In a discussion hosted by the Bulgarian National Television on Thursday, Aleksandar Tomov, an economics professor, opined that Greece should be urgently and swiftly offered a compromise, and its debt should be restructured to allow for a bigger timeframe and put an end to the present situation that is leading the country "to the gallows."
"We hold no interest in the bankruptcy of a country like Greece. Any decision like that one will have serious repercussions on the region and on Bulgaria."
Apart from the consequences for Greece itself, such as a forced bank holiday in the country, inability to pay salaries and pensions and a de-facto prolonging of the crisis, problems are looming for the EU as well if such a scenario unfolds.
"A very negative example will be set [if that occurs]... and the euro will fall further," Tomov said.
He pointed to compromise as the top priority, "something that we are becoming aware of in the last months. Greece is merely unable to pay."
Joachim Kalamaris, a Greek economist living in Bulgaria, had to disagree.
"The problem lies within the onset of the funding process, the so-called "reforms". In his words Athens is able to collect the EUR 7 B due by the end of June, and the question is whether "the Troika [of international lenders], and not necessarily just Europe, wants to end this financial mockery it is committing on a country which, until 10 years ago, had a wonderful economy prior to joining the Eurozone."

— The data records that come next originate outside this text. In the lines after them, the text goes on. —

Relaxed crystal structures

LiMg3InTe5 (P1), relaxed in r2SCAN+rVV10:
{"group": "P1", "cell": {"a": 6.425, "b": 7.879, "c": 7.858, "alpha": 80.2, "beta": 65.82, "gamma": 65.92}, "sites": [["Li", "1a", 0, 0, 0], ["In", "1a", 0.8109, 0.6002, 0.8028], ["Mg", "1a", 0.5991, 0.1956, 0.597], ["Mg", "1a", 0.4074, 0.8048, 0.3968], ["Mg", "1a", 0.221, 0.3965, 0.1964], ["Te", "1a", 0.1549, 0.2938, 0.9042], ["Te", "1a", 0.9572, 0.9031, 0.6997], ["Te", "1a", 0.7594, 0.4972, 0.4979], ["Te", "1a", 0.563, 0.0973, 0.2946], ["Te", "1a", 0.3521, 0.7063, 0.0976]]}

Li2Mg3BeIn2Te8 (C2), relaxed in r2SCAN+rVV10:
{"group": "C2", "cell": {"a": 8.968, "b": 12.483, "c": 8.977, "beta": 89.89}, "sites": [["Be", "2a", 0, 0, 0], ["Mg", "2a", 0, 0.5043, 0], ["Mg", "2b", 0, 0.5043, 0.5], ["Mg", "2b", 0, 1.0013, 0.5], ["Li", "4c", 0.2437, 0.7516, 0.2423], ["In", "4c", 0.2455, 0.2525, 0.239], ["Te", "4c", -0.0003, 0.8853, 0.2269], ["Te", "4c", 0.2276, 0.1142, 0.9938], ["Te", "4c", 0.511, 0.8772, 0.7505], ["Te", "4c", 0.7496, 0.1331, 0.4974]]}

LiCaMgInTe4 (I-4), relaxed in r2SCAN+rVV10:
{"group": "I-4", "cell": {"a": 6.69, "c": 12.789}, "sites": [["Li", "2a", 0, 0, 0], ["In", "2b", 0, 0, 0.5], ["Mg", "2c", 0, 0.5, 0.25], ["Ca", "2d", 0, 0.5, 0.75], ["Te", "8g", 0.2341, 0.2668, 0.1178]]}

Li2Mg5BeIn2Te10 (P1), relaxed in r2SCAN+rVV10:
{"group": "P1", "cell": {"a": 12.701, "b": 7.722, "c": 7.793, "alpha": 80.82, "beta": 65.93, "gamma": 65.74}, "sites": [["Li", "1a", 0, 0, 0], ["Li", "1a", 0.4888, -0.0032, 0.006], ["In", "1a", 0.3937, 0.5994, 0.801], ["In", "1a", 0.9083, 0.5838, 0.8045], ["Be", "1a", 0.2947, 0.1876, 0.6045], ["Mg", "1a", 0.7942, 0.1896, 0.5995], ["Mg", "1a", 0.2023, 0.7958, 0.4099], ["Mg", "1a", 0.6917, 0.806, 0.4027], ["Mg", "1a", 0.1129, 0.3827, 0.2016], ["Mg", "1a", 0.5999, 0.3884, 0.2033], ["Te", "1a", 0.0975, 0.2759, 0.8848], ["Te", "1a", 0.569, 0.2913, 0.9036], ["Te", "1a", 0.4553, 0.9217, 0.6984], ["Te", "1a", 0.9734, 0.8989, 0.7079], ["Te", "1a", 0.3679, 0.4619, 0.5099], ["Te", "1a", 0.8747, 0.4928, 0.4972], ["Te", "1a", 0.2807, 0.0952, 0.332], ["Te", "1a", 0.7795, 0.0912, 0.292], ["Te", "1a", 0.1685, 0.706, 0.1095], ["Te", "1a", 0.6719, 0.697, 0.0967]]}

Li2Mg3BeIn2Te8 (P-4), relaxed in r2SCAN+rVV10:
{"group": "P-4", "cell": {"a": 6.338, "c": 12.513}, "sites": [["Be", "1a", 0, 0, 0], ["Mg", "1b", 0, 0, 0.5], ["Mg", "1c", 0.5, 0.5, 0], ["Mg", "1d", 0.5, 0.5, 0.5], ["Li", "2g", 0, 0.5, 0.2405], ["In", "2g", 0, 0.5, 0.7599], ["Te", "4h", 0.224, 0.2339, 0.1115], ["Te", "4h", 0.7434, 0.7532, 0.6309]]}

Li2Mg3BeIn2Te8 (P1), relaxed in r2SCAN+rVV10:
{"group": "P1", "cell": {"a": 8.963, "b": 7.696, "c": 7.3, "alpha": 90.19, "beta": 90.23, "gamma": 89.86}, "sites": [["Li", "1a", 0, 0.84, 0], ["Li", "1a", 0.4847, 0.1663, 0.5082], ["In", "1a", 0.0021, 0.1722, 0.5035], ["In", "1a", 0.4778, 0.8292, 0.0062], ["Be", "1a", 0.2416, 0.329, 0.002], ["Mg", "1a", 0.7382, 0.3322, 0.002], ["Mg", "1a", 0.2407, 0.6536, 0.5038], ["Mg", "1a", 0.7425, 0.6666, 0.5052], ["Te", "1a", -0.0062, 0.8316, 0.3744], ["Te", "1a", 0.4666, 0.1765, 0.8834], ["Te", "1a", 0.0131, 0.1829, 0.8889], ["Te", "1a", 0.4877, 0.8343, 0.3888], ["Te", "1a", 0.2491, 0.3275, 0.341], ["Te", "1a", 0.7368, 0.3252, 0.3845], ["Te", "1a", 0.2339, 0.6305, 0.8864], ["Te", "1a", 0.7436, 0.6772, 0.8858]]}

LiMg2InTe4 (Pmn21), no spin, relaxed in r2SCAN+rVV10:
{"group": "Pmn2_1", "cell": {"a": 9.118, "b": 7.835, "c": 7.423}, "sites": [["Li", "2a", 0, 0.1612, 0], ["Mg", "4b", 0.2481, 0.3321, 0.4989], ["In", "2a", 0, 0.8292, 0.4982], ["Te", "2a", 0, 0.1642, 0.629], ["Te", "2a", 0, 0.831, 0.1209], ["Te", "4b", 0.2459, 0.3318, 0.1222]]}

Relaxed structures: Fm-3m ScS(100) on Fm-3m La(100)

1 cell of ScS(100) on 1 of La(100), with [01-1] along [011]; the film is strained by +1.0% and +1.0% in the plane and −0.1% along its normal. The learned potential PET-MAD placed the film on the substrate, for up to three pairs of terminations. DFT then relaxed up to 6 Å on each side of the interface, with the rest of the substrate held and the rest of the film rigid, and the same atoms of each slab alone.

The interface (5 La, 5 S and 5 Sc atoms), relaxed in r2SCAN+rVV10:
15
Lattice="3.7156 0 0 0 3.7156 0 0 0 38.4" pbc="T T F"
La 0.004 3.695 7.414
La 1.865 1.846 9.762
La 0 0 12.48
La 1.854 1.865 14.975
La 3.704 0.009 17.552
S 3.693 0.017 20.438
Sc 1.836 1.875 20.539
Sc 3.692 0.018 23.014
S 1.834 1.876 23.05
S 3.691 0.019 25.622
Sc 1.833 1.876 25.622
Sc 3.694 0.017 28.234
S 1.833 1.873 28.16
Sc 1.834 1.872 30.618
S 3.692 0.015 30.913

The strained slab of Fm-3m ScS(100) alone (5 S and 5 Sc atoms), relaxed in r2SCAN+rVV10:
10
Lattice="3.7156 0 0 0 3.7156 0 0 0 24" pbc="T T F"
S 3.685 0.028 6.692
Sc 1.827 1.886 7.026
Sc 3.685 0.029 9.37
S 1.828 1.886 9.464
S 3.686 0.03 12.004
Sc 1.828 1.888 12.004
S 1.828 1.885 14.541
Sc 3.689 0.029 14.616
Sc 1.829 1.884 17
S 3.687 0.027 17.295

Kalamaris downplayed warnings by Greece's central bank head of Wednesday that the country is heading for a Grexit, explaining he was making the announcement to help international lenders, since his institutions was virtually now in charge of implementing decisions taken at the International Monetary Fund (IMF).
"The problem [also] comes from political and economic corruption," the Greek-born economist underlined, adding its total volume in a few years' time amounted to EUR 200 B (against the backdrop of EUR 320 B in international debt). He even pointed to foreign arms manufacturers from Germany and France which were paid hefty sums to deliver equipment but never supplied it to the country and never contributed with VAT to the system.
"Greece went too far with spending and taking on loans," Prof Tomov said for his part, adding Bulgaria had not so far taken the same path but risked doing so by giving the green light to possible billions-worth loans.
Latest comments came as a Eurogroup meeting kicked off in Luxembourg to discuss measures in the face of a possible Greek exit from the euro.